NON-COMPETITION “CLAWS” – RETRIEVING SHARE OPTION GAINS

The recent decision of an Ontario Superior Court judge in Nortel Networks Corp. v. Jervis has upheld the validity of a “claw-back” provision in a share option agreement intended to discourage a departing employee from joining a competitor.

Jervis was a senior executive with Nortel who had been granted share options by his employer for several years. The form of option agreement contained a provision which required Jervis to pay Nortel an amount equal to the monies he gained on the exercise of his options should he join a competitor within 12 months [changed to 24 months in later option agreements] from the date of exercise.
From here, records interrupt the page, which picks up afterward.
First-principles data

crystal, case, method, result
wurtz-kesterite Li2CoSnS4, "Co-site Bi, site fraction 1/4", HSE, lattice parameter a 6.524 Å; cell length b 6.898 Å; unit cell dimension c 10.34 Å; average distance from the impurity site to the 4 nearest atoms 2.675 Å; ΔV_atom/V_atom 3.865 %
rock-salt ScS, "Sc-site As, site fraction 1/16", r²SCAN, energy of substitution 6.6 eV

Simulation summary

crystal & symmetry & system & method & result & observed \\
\hline
Ta3WC4 & P-1 & C2/m order with 42% unlike pairs & LDA & density 15.10 g/cm³; mean distance to the nearest neighbour 2.188 Å & - \\
trigonal NbReS$_3$Se & P3m1 & - & PBE+D3(BJ) & density 6.804 g/cm³; mean distance to the nearest neighbour 2.446 Å; lattice constant a 3.292 Å; lattice constant c 11.81 Å; mean distance from the Nb site to its 6 nearest neighbours 2.515 Å & - \\
HfTa3Si4 & Pm & - & PBE & density 10.90 g/cm³; mean distance to the nearest neighbour 2.531 Å; lattice constant a 5.055 Å; lattice constant b 3.827 Å; lattice constant c 6.563 Å; β of the conventional cell 90.55 ° & - \\
tetragonal ordered Ga$_{0.5}$In$_{0.5}$N & P4/mmm & - & PBE & density 7.598 g/cm³; mean distance to the nearest neighbour 2.261 Å; lattice constant a 3.205 Å; lattice constant c 4.522 Å; mean distance from the Ga site to its 6 nearest neighbours 2.265 Å & - \\
NaCl-type cadmium telluride & - & - & PBEsol & density 7.354 g/cm³; mean distance to the nearest neighbour 3.004 Å; lattice constant a 6.007 Å; mean distance from the Cd site to its 6 nearest neighbours 3.004 Å & CdTe (F-43m): density = 5.86 g/cm³ (300 K) \\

The payment was to be required if Nortel’s Option Committee found in its “sole” discretion that the employee’s action was “inimical to the best interests of the Corporation”. The Committee later passed a resolution in which, absent special circumstances, employment with a listed competitor would be considered inimical to the best interests of the Corporation.
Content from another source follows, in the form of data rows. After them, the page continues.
r2SCAN gives Y3Mg3PtZn2 intermetallic in P-62m, hexagonal a plasma energy ħω_p of 3.33 eV, a root mean square (RMS) electron velocity on the Fermi surface of 2.92 ×10⁵ m/s, a figure of merit ρ0λ of 15.0 ×10⁻¹⁶ Ω m², a smallest intraband plasma frequency of 2.68 eV, a maximum Drude plasma frequency of 4.35 eV and a figure of merit ρλ along the optimal transport axis of 8.83 ×10⁻¹⁶ Ω m².
r2SCAN gives lanthanum copper phosphide (LaCuP2) in P4/nmm, tetragonal a plasma energy ħω_p of 4.95 eV, a root mean square (RMS) electron velocity on the Fermi surface of 9.35 ×10⁵ m/s, a figure of merit ρ0λ of 20.8 ×10⁻¹⁶ Ω m², a smallest intraband plasma frequency of 0.90 eV, a maximum Drude plasma frequency of 6.03 eV and a figure of merit ρλ along the optimal transport axis of 14.1 ×10⁻¹⁶ Ω m².
r2SCAN gives FePt2 intermetallic in I4/mmm, tetragonal a plasma energy ħω_p of 7.11 eV, a root mean square (RMS) electron velocity on the Fermi surface of 7.00 ×10⁵ m/s, a figure of merit ρ0λ of 7.69 ×10⁻¹⁶ Ω m², a smallest intraband plasma frequency of 5.55 eV, a maximum Drude plasma frequency of 7.77 eV and a figure of merit ρλ along the optimal transport axis of 6.14 ×10⁻¹⁶ Ω m².
r2SCAN gives TiFe4Ni15 intermetallic in P4/mmm, tetragonal a plasma energy ħω_p of 3.82 eV, a root mean square (RMS) electron velocity on the Fermi surface of 3.20 ×10⁵ m/s, a figure of merit ρ0λ of 14.9 ×10⁻¹⁶ Ω m², a smallest intraband plasma frequency of 2.86 eV, a maximum Drude plasma frequency of 4.22 eV and a figure of merit ρλ along the optimal transport axis of 12.3 ×10⁻¹⁶ Ω m².
r2SCAN gives lithium iridium germanide (Li6Ir2Ge) in R-3m, rhombohedral a plasma energy ħω_p of 5.34 eV, a root mean square (RMS) electron velocity on the Fermi surface of 6.29 ×10⁵ m/s, a figure of merit ρ0λ of 11.5 ×10⁻¹⁶ Ω m², a smallest intraband plasma frequency of 2.70 eV, a maximum Drude plasma frequency of 8.43 eV and a figure of merit ρλ along the optimal transport axis of 4.81 ×10⁻¹⁶ Ω m².
r2SCAN gives Ca2Pt4ZnAl3 intermetallic in P-4m2, tetragonal a plasma energy ħω_p of 4.07 eV, a root mean square (RMS) electron velocity on the Fermi surface of 5.69 ×10⁵ m/s, a figure of merit ρ0λ of 17.7 ×10⁻¹⁶ Ω m², a smallest intraband plasma frequency of 3.74 eV, a maximum Drude plasma frequency of 4.22 eV and a figure of merit ρλ along the optimal transport axis of 15.6 ×10⁻¹⁶ Ω m².
r2SCAN gives MgPd3Au3 intermetallic in P6_3/m, hexagonal a plasma energy ħω_p of 4.65 eV, a root mean square (RMS) electron velocity on the Fermi surface of 6.19 ×10⁵ m/s, a figure of merit ρ0λ of 16.5 ×10⁻¹⁶ Ω m², a smallest intraband plasma frequency of 3.88 eV, a maximum Drude plasma frequency of 5.90 eV and a figure of merit ρλ along the optimal transport axis of 11.9 ×10⁻¹⁶ Ω m².
r2SCAN predicts that CuAgZn5 intermetallic in P4/mmm, tetragonal has a plasma energy ħω_p of 8.82 eV, a root mean square (RMS) electron velocity on the Fermi surface of 12.8 ×10⁵ m/s, a figure of merit ρ0λ of 8.31 ×10⁻¹⁶ Ω m², a smallest intraband plasma frequency of 8.36 eV, a maximum Drude plasma frequency of 9.05 eV and a figure of merit ρλ along the optimal transport axis of 7.94 ×10⁻¹⁶ Ω m².
r2SCAN gives manganese boride (Mn3B) in I-4, tetragonal a plasma energy ħω_p of 1.05 eV, a root mean square (RMS) electron velocity on the Fermi surface of 1.07 ×10⁵ m/s and a figure of merit ρ0λ of 50.9 ×10⁻¹⁶ Ω m².
r2SCAN gives Sc2Ga intermetallic in P6_3/mmc, hexagonal a plasma energy ħω_p of 2.82 eV, a root mean square (RMS) electron velocity on the Fermi surface of 2.74 ×10⁵ m/s, a figure of merit ρ0λ of 18.6 ×10⁻¹⁶ Ω m², a smallest intraband plasma frequency of 2.50 eV, a maximum Drude plasma frequency of 3.37 eV and a figure of merit ρλ along the optimal transport axis of 13.6 ×10⁻¹⁶ Ω m².
r2SCAN gives Dy2CoGa8 intermetallic in P4/mmm, tetragonal a plasma energy ħω_p of 5.10 eV, a root mean square (RMS) electron velocity on the Fermi surface of 7.23 ×10⁵ m/s, a figure of merit ρ0λ of 14.6 ×10⁻¹⁶ Ω m², a smallest intraband plasma frequency of 3.37 eV, a maximum Drude plasma frequency of 5.77 eV and a figure of merit ρλ along the optimal transport axis of 11.7 ×10⁻¹⁶ Ω m².
r2SCAN+rVV10 gives gallium vanadium telluride (GaV2Te4) in C2/m, monoclinic a plasma energy ħω_p of 1.84 eV, a root mean square (RMS) electron velocity on the Fermi surface of 3.12 ×10⁵ m/s, a figure of merit ρ0λ of 49.6 ×10⁻¹⁶ Ω m², a smallest intraband plasma frequency of 1.10 eV, a maximum Drude plasma frequency of 2.47 eV and a figure of merit ρλ along the optimal transport axis of 30.3 ×10⁻¹⁶ Ω m².
r2SCAN predicts that palladium zinc silicide (Pd5ZnSi) in P4/mmm, tetragonal has a plasma energy ħω_p of 5.63 eV, a root mean square (RMS) electron velocity on the Fermi surface of 7.17 ×10⁵ m/s, a figure of merit ρ0λ of 11.8 ×10⁻¹⁶ Ω m², a smallest intraband plasma frequency of 5.38 eV, a maximum Drude plasma frequency of 6.09 eV and a figure of merit ρλ along the optimal transport axis of 9.31 ×10⁻¹⁶ Ω m².
r2SCAN gives TbMo6Se8 Chevrel phase a plasma energy ħω_p of 1.24 eV, a root mean square (RMS) electron velocity on the Fermi surface of 1.51 ×10⁵ m/s, a figure of merit ρ0λ of 51.7 ×10⁻¹⁶ Ω m², a smallest intraband plasma frequency of 0.86 eV, a maximum Drude plasma frequency of 1.77 eV and a figure of merit ρλ along the optimal transport axis of 25.8 ×10⁻¹⁶ Ω m².
r2SCAN predicts that MgInSn3 intermetallic in Ama2, orthorhombic has a plasma energy ħω_p of 3.05 eV, a root mean square (RMS) electron velocity on the Fermi surface of 5.37 ×10⁵ m/s, a figure of merit ρ0λ of 30.7 ×10⁻¹⁶ Ω m², a smallest intraband plasma frequency of 1.96 eV, a maximum Drude plasma frequency of 4.06 eV and a figure of merit ρλ along the optimal transport axis of 18.5 ×10⁻¹⁶ Ω m².
r2SCAN gives Zr2TiPd9 intermetallic in P4/mmm, tetragonal a plasma energy ħω_p of 2.34 eV, a root mean square (RMS) electron velocity on the Fermi surface of 4.21 ×10⁵ m/s, a figure of merit ρ0λ of 48.8 ×10⁻¹⁶ Ω m², a smallest intraband plasma frequency of 1.80 eV, a maximum Drude plasma frequency of 2.57 eV and a figure of merit ρλ along the optimal transport axis of 39.9 ×10⁻¹⁶ Ω m².
r2SCAN predicts that Ti5Al2C2N in R-3m, rhombohedral has a plasma energy ħω_p of 2.96 eV, a root mean square (RMS) electron velocity on the Fermi surface of 3.28 ×10⁵ m/s, a figure of merit ρ0λ of 20.5 ×10⁻¹⁶ Ω m², a smallest intraband plasma frequency of 1.92 eV, a maximum Drude plasma frequency of 3.36 eV and a figure of merit ρλ along the optimal transport axis of 16.1 ×10⁻¹⁶ Ω m².
r2SCAN+rVV10 predicts that hafnium telluride (Hf2Te3) in P-1, triclinic has a plasma energy ħω_p of 1.91 eV, a root mean square (RMS) electron velocity on the Fermi surface of 2.87 ×10⁵ m/s, a figure of merit ρ0λ of 41.4 ×10⁻¹⁶ Ω m², a smallest intraband plasma frequency of 1.40 eV, a maximum Drude plasma frequency of 2.23 eV and a figure of merit ρλ along the optimal transport axis of 30.9 ×10⁻¹⁶ Ω m².
r2SCAN gives Ca2Zn4Ga3Al intermetallic in P-4m2, tetragonal a plasma energy ħω_p of 5.99 eV, a root mean square (RMS) electron velocity on the Fermi surface of 8.77 ×10⁵ m/s, a figure of merit ρ0λ of 12.4 ×10⁻¹⁶ Ω m², a smallest intraband plasma frequency of 5.54 eV, a maximum Drude plasma frequency of 6.20 eV and a figure of merit ρλ along the optimal transport axis of 11.5 ×10⁻¹⁶ Ω m².
r2SCAN predicts that silver manganese tantalum sulfide (Ag2Mn2TaS6) in C2/m, monoclinic has a plasma energy ħω_p of 1.05 eV, a root mean square (RMS) electron velocity on the Fermi surface of 1.99 ×10⁵ m/s, a figure of merit ρ0λ of 96.5 ×10⁻¹⁶ Ω m², a smallest intraband plasma frequency of 0.59 eV, a maximum Drude plasma frequency of 1.41 eV and a figure of merit ρλ along the optimal transport axis of 60.2 ×10⁻¹⁶ Ω m².
r2SCAN gives TaPt8Ga2 intermetallic in C2/m, monoclinic a plasma energy ħω_p of 3.07 eV, a root mean square (RMS) electron velocity on the Fermi surface of 2.84 ×10⁵ m/s, a figure of merit ρ0λ of 16.7 ×10⁻¹⁶ Ω m², a smallest intraband plasma frequency of 2.81 eV, a maximum Drude plasma frequency of 3.25 eV and a figure of merit ρλ along the optimal transport axis of 14.8 ×10⁻¹⁶ Ω m².
r2SCAN gives Rh4CuAl3 in Pmmm a plasma energy ħω_p of 4.24 eV, a root mean square (RMS) electron velocity on the Fermi surface of 4.55 ×10⁵ m/s, a figure of merit ρ0λ of 13.6 ×10⁻¹⁶ Ω m², a smallest intraband plasma frequency of 4.06 eV, a maximum Drude plasma frequency of 4.46 eV and a figure of merit ρλ along the optimal transport axis of 11.7 ×10⁻¹⁶ Ω m².
r2SCAN+rVV10 predicts that hafnium telluride (HfTe3) in P2_1/m, monoclinic has a plasma energy ħω_p of 3.61 eV, a root mean square (RMS) electron velocity on the Fermi surface of 6.90 ×10⁵ m/s, a figure of merit ρ0λ of 30.0 ×10⁻¹⁶ Ω m², a smallest intraband plasma frequency of 0.79 eV, a maximum Drude plasma frequency of 5.77 eV and a figure of merit ρλ along the optimal transport axis of 13.7 ×10⁻¹⁶ Ω m².
r2SCAN gives Ag5Zn intermetallic in R-3c, rhombohedral a plasma energy ħω_p of 7.85 eV, a root mean square (RMS) electron velocity on the Fermi surface of 12.3 ×10⁵ m/s, a figure of merit ρ0λ of 10.2 ×10⁻¹⁶ Ω m², a smallest intraband plasma frequency of 7.76 eV, a maximum Drude plasma frequency of 8.02 eV and a figure of merit ρλ along the optimal transport axis of 10.1 ×10⁻¹⁶ Ω m².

Jervis quit Nortel and joined Newbridge Networks Corporation, one of the listed competitors. Before doing so, he exercised Nortel options in which he received a gain of $626,857 (early 1998!). When, following his departure, Jervis refused Nortel’s demand to pay the monies over to it, Nortel commenced an action.

The issues for the trial judge were as follows:

1.  Was there a lack of consideration?

2.  Was the claw-back an unenforceable covenant in restraint of trade?

3.  Did the Committee fail to exercise its discretion in good faith or at all?

  1. Was the repayment obligation unenforceable as a penalty clause?

In finding in favour of Nortel, the trial judge held that a benefit had been conferred on Jervis (the options) at a cost to Nortel, in return for a promise to comply with the terms of the option agreement. This constituted consideration. He also held that the provision was not in restraint of trade as it did not prevent Jervis from competing: it simply required him to forego the benefit if he chose to compete.

In addition the trial judge found that it was not an unreasonable exercise of the Committee’s discretion to provide for an automatic claw-back where the criteria in its resolution were met, since the criteria were reasonable. He held that the resolution did not prohibit the Committee from exercising its discretion and in fact specifically provided that it was not so precluded.

Finally, while the claw-back was found to constitute a penalty, the trial judge held that it was neither unconscionable nor oppressive. The repayment required was based on the cost of the stock options to Nortel and on the corresponding benefit to Jervis. The fact that Jervis had already paid income tax on his gain was immaterial. He was required to repay the gross profit from the exercise of the options and to subsequently seek tax relief.

This case clearly upholds the legitimacy of a restrictive covenant in a share option agreement designed to dissuade executives from cashing in their shares and then moving on to a competitor. We can look for such covenants to become more commonplace in the future.